NeurIPS 2019
Sun Dec 8th through Sat the 14th, 2019 at Vancouver Convention Center
Paper ID:4390
Title:Solving graph compression via optimal transport

Reviewer 1


		
Update after author response The authors have addressed my concerns regarding learning the costs, and unsupervised costs associated with degrees. I'd like to see these formulations in the final version. The paper's contribution includes both the usage of OT for graph compression and the specific optimization based on Boolean relaxation. For the latter, it may be beneficial to compare with a greedy Frank-Wolfe approach to handle both the support cardinality constraint and the simplex constraint. The revision could comment on the feasibility of this including a full line search and the fully-corrective variant of Frank-Wolfe. _______________________ Overall this is a good paper which solves an interesting problem in a novel but principled way, and along the way solves a general subproblem. It seems to be an original work, with clear significance to certain forms of network analysis. With regard to downstream tasks, there seems to be a heuristic step to set the costs appropriately to preserve the information. Can a more explicit linkage to the costs be made if the training labels are available? Or is this simply not feasible. In some respects, the experiments are a bit of a straw man since the cost function is defined in supervised terms of node labels, which I assume are related to the graph label. In practice the user is left with this choice. Although learning the cost is mentioned (Lines 202–207), how would this be done in practice (as an outer loop), would it scale, would it overfit?
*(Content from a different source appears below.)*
First-principles data

r2SCAN+rVV10 run on BiAg3Se4 (102) (I-42m) finished: surface energy per unit area = 0.37 J/m^2
r²SCAN run on Ga2Ni3Sc (0001) (P6_3/mmc) (remark: on (0001), N next to Ga and Ni, H to Ni) finished: r2SCAN dissociative adsorption energy of NH3 (adjacent fragments) = -0.70 eV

Is there a way to relate the optimal transport to other compression techniques if the costs are defined in a manner that does not consider extrinsic information, say using only the node degree, path length, etc. Minor points for clarity: Clarify what is meant by features of a graph at line 15. Line 45 "0" -> "zero" Line 48, the assumptions are not clear in context. Line 62, Clarify that mixed graphs contain both directed and undirected edges. It would be useful to have the baseline performance measure of the uncompressed graph in Table 1. Line 181, Clearly explain the relationship between node labels and graph labels in the experimental data section. Explain a bit more in text the Laplacian quadratic reference at line 22. Remove parentheses around bracketed references, especially in introduction.

Reviewer 2


		
This paper proposes a new approach for graph compression by optimal transport (OT). Specifically, it adds a l_0 norm constraint to the LP programming induced by OT and relaxes it to the projection into a simplex. The final problem can be solved by a customized mirror prox method. Empirical studies on are also shown. Following are my concerns: 1. Theorem 4 presents a condition under which the relaxation can recover the optimal solution of the original problem. It seems better to give some more discussions, .e.g., the mildness of the requirements. 2. Figure 1 claims the high efficiency of the proposed method, but the experiment settings and the implementation details are missing, so whether the comparisons are fair is not clear.

Reviewer 3


		
I regard the contribution as novel and exciting. First of all, from the methodological perspective. I appreciate the clarity and high technical quality of the submission. Nevertheless, I have a few technical questions/concerns: 1. Experimental setup, and Table 1. All experiments were provided for sufficiently small and very sparse graphs. For better understanding the value and the limits of the approach, it would be great to have more experiments over larger datasets. If larger datasets are available, do you have experiments with a higher compression ratio? What are the results? 2. For DHFR dataset, the results of different methods are almost the same. Do you have any insight regarding that? Is there anything unique in this dataset? Update after the authors' response: Many thanks to the authors for addressing my concerns. I have no more concerns regarding the paper.